Officials say evacuation went smoothly

Emergency personnel, communication and text alerts worked together effectively Friday morning when several campus buildings were forced to evacuate because of a gas leak, university officials said.

The L.A. Pittenger Student Center, Burkhardt Building, Administration Building and Telephone and Postal Services Building were evacuated early Friday morning after the Muncie Fire Department received a call around 7:15 a.m. from the Administration Building about a strong gas smell.

North Quad evacuated unnecessarily, Kevin Kenyon, associate vice president of facilities planning and management, said.

Although students said the building was evacuated at about 8:50 a.m. Kenyon said it was likely a communication error.
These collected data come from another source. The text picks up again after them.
O 5.751 -8.555 -12.21
Se 3.95 -8.138 -12.249
O 8.11 -5.989 -12.192
O 6.304 -4.197 -12.231
Se 8.092 -4.164 -12.206
Ba 2.327 -1.957 -10.795
O 3.969 -8.151 -10.43
O 8.097 -4.147 -10.39
O 0.096 -3.925 -10.398
O 4.162 0.022 -10.325
Ba 6.104 -6.19 -10.201
Ba 1.938 -6.148 -10.172
Ba 1.905 -10.142 -9.997
O -0.066 -8.273 -9.969
O 4.009 -4.154 -9.962
Ba 5.973 -2.266 -10.049
O 10.514 -4.021 -8.329
Cd 1.355 -2.598 -8.321
Cd 4.014 -8.171 -8.185
O -0.083 -6.467 -8.152
O 8.223 -6.317 -8.247
O 4.138 -5.949 -8.157
Ba -1.073 -4.288 -8.181
Se 4.012 -4.177 -8.156
Cd 8.145 -4.088 -8.168
O 3.761 -2.359 -8.191
O 8.112 -1.893 -8.244
Cd 3.972 -0.073 -8.153
O 6.292 -0.064 -8.21
Se 8.096 -0.086 -8.204
O 1.755 -8.233 -8.108
O 2.203 -4.42 -8.149
O 5.831 -4.018 -8.138
O 3.994 -4.098 -6.354
O 8.101 -0.12 -6.391
Ba 6.085 -5.965 -6.302
Ba 1.932 -6.134 -6.158
Ba 6.106 1.974 -6.213
Ba 6.06 -2.019 -6.14
O 4.272 -8.148 -6.027
O -0.03 -4.082 -5.915
O 8.153 -4.148 -5.902
O 4.027 -0.069 -5.875
Ba 2.107 -1.978 -5.654
Se 4.094 -8.034 -4.228
O 4.226 -6.256 -4.149
O 1.786 -4.189 -4.079
Cd 4.081 -4.085 -4.064
O -0.053 -2.306 -4.053
O 5.891 -0.036 -4.133
Se 4.09 0.036 -4.03
O 2.279 0.058 -3.964
O 4.047 -1.807 -3.924
Ba 1.888 -2.354 -2.132

Ba in place of one O atom (Ba13Cd6O35Se6, charge +4), loosely relaxed in r2SCAN:
60
Lattice="8.1737 4.0869 -4.0869 4.0869 -8.1737 -4.0869 -4.0869 -4.0869 -8.1737" pbc="T T T"
Ba 6.065 -6.164 -14.289
Se 3.959 -8.143 -12.259
O 2.19 -7.958 -12.322
O 4.223 -6.405 -12.291
Cd 4.057 -4.198 -12.263
O 6.263 -4.194 -12.275
O 4.326 -1.724 -12.327
O 3.619 -9.955 -12.228
O 5.8 -8.509 -12.238
O 8.084 -6.009 -12.242
Se 8.081 -4.173 -12.226
Ba 2.163 -1.993 -10.759
O 4.236 -0.009 -10.6
O 3.999 -8.174 -10.441
O 8.056 -4.18 -10.421
O 0.118 -3.927 -10.417
Ba 1.959 -6.175 -10.196
Ba 6.08 -6.212 -10.215
Ba 6.019 -2.266 -10.05
Ba 1.98 -10.097 -10.012
O -0.049 -8.282 -9.975
O 4.033 -4.135 -9.987
O 10.424 -4.04 -8.378
O 8.192 -6.318 -8.255
Se 12.118 -4.044 -8.268
O -0.111 -6.485 -8.157
O 4.15 -5.962 -8.172
O 2.219 -4.439 -8.2
Ba -1.043 -4.259 -8.211
Se 4.016 -4.184 -8.165
Cd 8.08 -4.083 -8.184
Cd 1.432 -2.571 -8.165
O 3.768 -2.337 -8.2
O 8.096 -1.869 -8.227
Cd 3.972 -0.084 -8.157
O 6.259 -0.051 -8.214
Se 8.082 -0.068 -8.184
O 1.756 -8.24 -8.094
Cd 4.022 -8.165 -8.118
O 5.811 -4.004 -8.129
O 3.957 -4.101 -6.354
O 8.078 -0.097 -6.368
Ba 6.112 -5.95 -6.303
Ba 1.881 -6.091 -6.191
Ba 6.014 1.934 -6.244
Ba 6.049 -2.026 -6.11
O -0.038 -4.055 -5.889
O 8.184 -4.148 -5.917
O 4.479 -8.169 -5.843
O 4.018 -0.067 -5.848
Ba 2.111 -1.958 -5.583
O 5.926 0.004 -4.151
O 4.352 -6.433 -4.129
Cd 4.087 -4.165 -4.078
O 1.787 -4.19 -4.047
O -0.058 -2.296 -4.005
Se 4.09 0.032 -4.025
O 4.082 -1.803 -3.922
O 2.264 0.041 -3.933
Ba 1.958 -2.369 -2.134

Ba in place of one O atom (Ba13Cd6O35Se6, charge +3, atomic moments summing to 0.8 μB), loosely relaxed in r2SCAN:
60
Lattice="8.1737 4.0869 -4.0869 4.0869 -8.1737 -4.0869 -4.0869 -4.0869 -8.1737" pbc="T T T"
Ba 6.097 -6.165 -14.307
Se 3.962 -8.131 -12.255
O 2.203 -7.914 -12.316
O 4.264 -6.394 -12.29
Cd 4.067 -4.183 -12.275
O 6.283 -4.183 -12.255
O 4.282 -1.866 -12.336
O 3.59 -9.947 -12.216
O 5.784 -8.534 -12.224
O 8.097 -6.004 -12.228
Se 8.088 -4.17 -12.216
Ba 2.201 -1.979 -10.752
O 4.166 -0.012 -10.467
O 3.99 -8.157 -10.436
O 8.077 -4.163 -10.407
O 0.104 -3.933 -10.404
Ba 1.956 -6.159 -10.188
Ba 6.103 -6.192 -10.208
Ba 1.959 -10.123 -10.012
O -0.053 -8.273 -9.97
O 4.023 -4.139 -9.979
Ba 6.006 -2.272 -10.038
O 8.204 -6.316 -8.252
O 10.45 -4.046 -8.34
O -0.096 -6.478 -8.152
O 4.148 -5.955 -8.17
O 2.219 -4.441 -8.174
Ba -1.084 -4.284 -8.194
Se 4.017 -4.177 -8.163
Cd 8.101 -4.087 -8.175
Cd 1.388 -2.594 -8.211
O 3.767 -2.346 -8.196
O 8.107 -1.878 -8.236
Cd 3.978 -0.08 -8.168
O 6.279 -0.056 -8.221
Se 8.091 -0.073 -8.204
O 1.758 -8.239 -8.105
Cd 4.024 -8.17 -8.149
O 5.82 -4.008 -8.133
O 3.977 -4.1 -6.356
O 8.095 -0.097 -6.382
Ba 6.098 -5.961 -6.298
Ba 1.924 -6.117 -6.169
Ba 6.051 1.947 -6.235
Ba 6.063 -2.013 -6.133
O 4.35 -8.181 -5.944
O -0.03 -4.076 -5.912
O 8.174 -4.145 -5.91
O 4.032 -0.066 -5.861
Ba 2.114 -1.963 -5.626
Se 4 -8.117 -4.179
O 4.28 -6.346 -4.122
O 1.791 -4.187 -4.064
Cd 4.091 -4.136 -4.073
O 5.916 -0.012 -4.139
O -0.051 -2.302 -4.033
O 2.279 0.046 -3.951
Se 4.096 0.036 -4.027
O 4.071 -1.805 -3.924
Ba 1.923 -2.364 -2.145

Cd in place of one O atom (Ba12Cd7O35Se6, charge +2), loosely relaxed in r2SCAN:
60
Lattice="8.1737 4.0869 -4.0869 4.0869 -8.1737 -4.0869 -4.0869 -4.0869 -8.1737" pbc="T T T"
Ba 6.089 -6.096 -14.269
O 2.273 -8.125 -12.261
Se 4.085 -8.128 -12.255
O 4.117 -6.315 -12.264
O 8.117 -5.869 -12.261
Cd 4.078 -4.087 -12.251
Se 8.109 -4.075 -12.263
O 6.312 -3.98 -12.277
O 5.911 -8.174 -12.247
O 4.22 -1.884 -12.241
O 4.076 -8.122 -10.433
O -0.1 -4.134 -10.417
O 8.135 -4.041 -10.435
O 4.122 0.024 -10.423
Ba 2.03 -10.134 -10.173
Ba 2.024 -6.124 -10.222
Ba 6.116 -6.148 -10.204
Ba 2.104 -2.028 -10.227
O -0.048 -8.152 -10.021
O 4.145 -4.122 -9.924
Ba 6.097 -2.266 -9.777
Cd 4.055 -8.159 -8.179
O 1.752 -8.108 -8.188
O -0.079 -6.234 -8.212
Cd -1.922 -5.076 -8.185
O 2.327 -4.172 -8.174
O 10.424 -4.096 -8.196
Se 12.145 -3.995 -8.175
Cd 0.283 -3.86 -8.185
Cd 4.054 0.021 -8.159
Se 8.098 -0.04 -8.231
O 8.18 -6.342 -8.127
O 4.123 -5.94 -8.121
Se 4.097 -4.147 -8.109
Cd 8.182 -4.125 -8.139
O 4.066 -2.303 -8.097
O 8.159 -1.862 -8.148
O -0.056 -1.77 -8.15
O 6.287 -0.026 -8.146
O 5.93 -4.141 -8.034
O 8.178 0.021 -6.418
O 4.05 -4.126 -6.319
Ba 1.983 -6.119 -6.174
Ba 6.16 -6.102 -6.159
Ba 2.078 -1.975 -6.151
Ba 6.121 2.019 -6.161
Ba 6.129 -2.025 -6.063
O -0.2 -4.181 -5.977
O 4.175 -8.2 -5.92
O 8.209 -4.071 -5.898
O 4.138 0.046 -5.899
O 1.767 -4.123 -4.256
O -0.064 -2.274 -4.198
O 4.122 -6.319 -4.088
Cd 4.12 -4.095 -4.116
O 4.106 -1.826 -4.148
O 2.262 -0.01 -4.141
Se 4.086 0.018 -4.086
O 5.906 0.028 -4.015
Ba 2.026 -2.25 -2.51

Cd in place of one O atom (Ba12Cd7O35Se6, charge +4), loosely relaxed in r2SCAN:
60
Lattice="8.1737 4.0869 -4.0869 4.0869 -8.1737 -4.0869 -4.0869 -4.0869 -8.1737" pbc="T T T"
Ba 6.044 -6.042 -14.269
O 5.912 -8.19 -12.317
O 2.275 -8.13 -12.261
Se 4.087 -8.133 -12.281
O 4.125 -6.32 -12.275
O 8.073 -5.868 -12.254
Se 8.159 -4.108 -12.263
O 6.312 -3.902 -12.321
Cd 4.043 -4.095 -12.233
O 4.048 -1.787 -12.01
O 4.114 -8.143 -10.479
O 8.109 -3.999 -10.467
O 4.322 0.114 -10.498
O -0.065 -4.144 -10.445
Ba 2.074 -10.098 -10.183
Ba 2.037 -6.11 -10.245
Ba 6.099 -6.119 -10.206
Ba 2.007 -2.088 -10.165
O -0.006 -8.15 -9.997
O 4.107 -4.105 -9.923
Ba 6.059 -2.172 -9.653
O 10.396 -4.081 -8.282
Cd 4.086 -8.139 -8.235
O 0.037 -6.21 -8.24
Cd -2.018 -5.726 -8.24
O 2.268 -4.096 -8.163
Cd 0.126 -3.949 -8.183
O -0.061 -1.816 -8.188
Se 8.102 -0.007 -8.212
O 1.789 -8.148 -8.144
O 8.201 -6.325 -8.121
O 4.024 -5.958 -8.13
O 5.887 -4.168 -8.054
Se 4.049 -4.144 -8.11
Cd 8.141 -4.117 -8.146
Se 12.061 -4.013 -8.078
O 4.061 -2.281 -8.056
O 8.14 -1.829 -8.081
Cd 4.033 0.03 -8.138
O 6.293 0.03 -8.095
O 8.224 0.115 -6.404
O 4.028 -4.144 -6.322
Ba 1.936 -6.064 -6.179
Ba 6.179 -6.073 -6.174
Ba 2.052 -1.986 -6.237
Ba 6.1 1.992 -6.147
O -0.219 -4.205 -5.958
Ba 6.125 -2.024 -6.038
O 8.185 -4.065 -5.913
O 4.126 0.105 -5.912
O 1.758 -4.131 -4.299
O -0.049 -2.235 -4.229
O 4.131 -1.796 -4.233
O 2.26 0.04 -4.168
O 4.074 -6.378 -4.131
Cd 4.147 -4.124 -4.135
Se 4.1 0.049 -4.114
O 5.91 0.04 -4.055
Ba 2.104 -2.176 -2.72
O 0.662 -0.154 -1.409

Cd in place of one O atom (Ba12Cd7O35Se6, charge +3, atomic moments summing to 0.8 μB), loosely relaxed in r2SCAN:
60
Lattice="8.1737 4.0869 -4.0869 4.0869 -8.1737 -4.0869 -4.0869 -4.0869 -8.1737" pbc="T T T"
Ba 6.068 -6.074 -14.274
O 5.918 -8.184 -12.27
O 2.279 -8.122 -12.263
Se 4.09 -8.131 -12.262
O 4.134 -6.315 -12.271
O 8.001 -5.843 -12.26
Se 8.137 -4.065 -12.265
O 6.313 -3.775 -12.301
Cd 4.081 -4.088 -12.243
O 4.149 -1.819 -12.193
O 4.201 0.025 -10.473
O 4.09 -8.128 -10.448
O -0.091 -4.139 -10.421
O 8.114 -4.017 -10.449
Ba 2.046 -10.128 -10.181
Ba 2.04 -6.115 -10.231
Ba 6.1 -6.141 -10.192
Ba 2.054 -2.053 -10.188
O -0.032 -8.15 -10.015
O 4.131 -4.107 -9.92
Ba 6.072 -2.222 -9.672
O 1.774 -8.197 -8.163
Cd 4.062 -8.15 -8.184
O 0.1 -6.244 -8.226
Cd -1.904 -5.446 -8.204
O 2.289 -4.111 -8.174
O 10.402 -4.058 -8.209
Se 12.102 -4.025 -8.162
Cd 0.194 -3.9 -8.175
O -0.049 -1.789 -8.162
Cd 4.044 0.042 -8.153
Se 8.096 -0.031 -8.223
O 8.196 -6.337 -8.122
O 4.058 -5.94 -8.124
Se 4.062 -4.142 -8.099
Cd 8.158 -4.124 -8.14
O 4.064 -2.287 -8.063
O 8.14 -1.851 -8.098
O 6.282 0.014 -8.12
O 5.902 -4.163 -8.026
O 8.195 0.069 -6.413
O 4.022 -4.134 -6.31
Ba 1.973 -6.101 -6.178
Ba 6.166 -6.102 -6.161
Ba 2.076 -1.977 -6.19
Ba 6.103 2.011 -6.162
O -0.213 -4.227 -5.969
Ba 6.122 -2.023 -6.047
O 8.208 -4.071 -5.9
O 4.143 0.072 -5.902
O 4.3 -8.254 -5.838
O 1.767 -4.146 -4.271
O -0.045 -2.271 -4.236
O 4.119 -1.812 -4.18
O 2.261 0.017 -4.159
O 4.202 -6.376 -4.107
Cd 4.139 -4.116 -4.117
Se 4.094 0.03 -4.097
O 5.916 0.033 -4.019
Ba 2.054 -2.21 -2.628

Cd in place of one Se atom (Ba12Cd7O36Se5, charge -4), loosely relaxed in r2SCAN:
60
Lattice="8.1737 4.0869 -4.0869 4.0869 -8.1737 -4.0869 -4.0869 -4.0869 -8.1737" pbc="T T T"
Ba 6.225 -6.197 -14.393
Se 4.089 -8.167 -12.252
Cd 4.102 -4.205 -12.279
O 6.37 -4.081 -12.255
O 4.066 -2.157 -12.262
O 5.883 -8.151 -12.206
O 2.295 -8.113 -12.23
O 4.107 -6.334 -12.221
O 8.17 -5.886 -12.241
O 0.004 -4.118 -10.481
O 4.076 -8.128 -10.42
O 8.158 -4.078 -10.446
Ba 1.951 -10.306 -10.272
Ba 2.137 -1.941 -10.311
Ba 6.072 -1.944 -10.309
Ba 2.026 -6.138 -10.189
Ba 6.15 -6.108 -10.22
O 4.071 0.002 -10.102
O -0.004 -8.153 -9.971
O 4.091 -4.094 -9.97
Cd 4.073 -8.193 -8.291
Se 0.001 -8.166 -8.163
O 1.806 -8.176 -8.175
O 0.023 -6.361 -8.162
O 8.179 -6.394 -8.207
O 4.079 -5.884 -8.174
Cd -4.085 -4.087 -8.171
O -1.922 -4.077 -8.186
Cd 0.127 -4.083 -8.176
O 2.26 -4.08 -8.176
Se 4.088 -4.087 -8.173
O 5.915 -4.095 -8.169
Cd 8.049 -4.089 -8.169
O 10.1 -4.098 -8.157
O 4.096 -2.29 -8.171
O 8.153 -1.812 -8.182
O 6.37 0.004 -8.171
O -0.004 -1.779 -8.136
Cd 4.103 0.02 -8.055
O 4.083 -4.08 -6.375
O 8.18 -0.02 -6.374
O 4.106 -8.177 -6.24
Ba 6.148 -2.037 -6.158
Ba 2.027 -2.065 -6.125
Ba 6.224 2.135 -6.073
Ba 2.104 -6.233 -6.031
Ba 6.04 -6.232 -6.032
O 0.018 -4.095 -5.899
O 8.171 -4.057 -5.864
O 4.101 -0.043 -5.925
O 4.112 -6.017 -4.081
Se 0 -4.095 -4.094
O 1.806 -4.093 -4.09
Cd 4.074 -3.966 -4.066
O 0.007 -2.288 -4.105
O 4.071 -1.838 -4.126
O 5.882 -0.058 -4.115
O 2.293 -0.023 -4.14
Se 4.087 -0.007 -4.093
Ba 1.952 -1.977 -1.954

Cd in place of one Se atom (Ba12Cd7O36Se5, charge -3, atomic moments summing to 0.9 μB), relaxed in r2SCAN:
60
Lattice="8.1737 4.0869 -4.0869 4.0869 -8.1737 -4.0869 -4.0869 -4.0869 -8.1737" pbc="T T T"
Ba 6.215 -6.162 -14.357
Se 4.087 -8.175 -12.26
O 2.292 -8.12 -12.253
Cd 4.1 -4.208 -12.281
O 4.057 -2.154 -12.265
O 5.881 -8.176 -12.213
O 4.113 -6.345 -12.237
O 8.171 -5.877 -12.229
O 6.369 -4.074 -12.241
O -0.005 -4.103 -10.46
O 4.068 -8.141 -10.431
O 8.169 -4.066 -10.428
Ba 2.122 -1.983 -10.274
Ba 6.076 -1.985 -10.271
Ba 1.961 -10.275 -10.244
Ba 2.026 -6.131 -10.189
Ba 6.15 -6.102 -10.219
O 4.064 0.003 -10.098
O -0.006 -8.141 -9.965
O 4.091 -4.096 -9.974
Cd 4.075 -8.196 -8.298
Se 0 -8.158 -8.157
O 1.804 -8.162 -8.171
O 8.19 -6.373 -8.196
O 0.013 -6.341 -8.155
O 4.08 -5.886 -8.179
Cd -4.085 -4.087 -8.172
O -1.98 -4.093 -8.173
Cd 0.104 -4.081 -8.176
O 2.258 -4.075 -8.177
Se 4.088 -4.087 -8.173
O 5.918 -4.098 -8.167
Cd 8.073 -4.092 -8.168
O 10.156 -4.081 -8.172
O 4.097 -2.288 -8.165
O 8.163 -1.833 -8.19
O 6.373 -0.012 -8.174
O -0.016 -1.8 -8.148
Cd 4.101 0.022 -8.047
O 4.085 -4.077 -6.371
O 8.183 -0.032 -6.379
O 4.112 -8.176 -6.247
Ba 6.151 -2.041 -6.156
Ba 2.1 -6.189 -6.074
Ba 6.054 -6.191 -6.07
Ba 2.026 -2.071 -6.127
Ba 6.216 2.102 -6.101
O 0.008 -4.108 -5.916
O 8.181 -4.072 -5.885
O 4.108 -0.031 -5.914
O 4.12 -6.019 -4.079
Se 0.003 -4.103 -4.1
O 1.807 -4.099 -4.104
Cd 4.076 -3.965 -4.064
O 0.005 -2.296 -4.116
O 4.064 -1.828 -4.109
O 5.884 -0.052 -4.091
O 2.295 0.001 -4.132
Se 4.089 0.002 -4.084
Ba 1.961 -2.011 -1.987

Se in place of one O atom (Ba12Cd6O35Se7, charge +2), loosely relaxed in r2SCAN:
60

Tony Proudfoot, associate vice president for marketing and communications, said North Quad was far from the gas leak, but the university decided the building should be evacuated for as safety precaution.

"The evacuating procedures went well," Proudfoot said. "For a gas leak there are no precise safety measurements, but we used as much precaution as possible to have everyone out of the buildings in a short period of time."

Text messages and e-mails were sent to alert students about the incident. Proudfoot said he was pleased about how the communication went.

"I think the text messages, the e-mails and the Web site all worked the way they were supposed to, although these were only secondary means of communication," he said. "We had emergency personnel on site, keeping [students and faculty] where they needed to be."

Lt. Steve Erving of the Muncie Fire Department said a gas leak filled the access tunnels under the street.

"We got some readings in the Administration Building and Burkhardt," he said. "Then we checked across the street and got a very high reading at the student center."

Jim Lowe, director of engineering and operations, said Vectren Energy Delivery workers used "sniffers" - devices that detect gas in the air - to find the leak midway between the north side of the Student Center and University Avenue.

Vectren hadn't determined the cause of the leak as of 11:15 a.m., he said. He didn't know when the gas line was installed, he said, but it wasn't recently because it's a metal line. Vectren uses plastic for its natural gas lines to cut down on corrosion and the number of joints, he said.

"If [the cause] wasn't corrosion, one would have to assume the earth shifted or settled at that location," Lowe said.

Wind blew the gas into the access tunnels through the ventilation system on the side of the Student Center, Lowe said. The tunnels connect the evacuated buildings.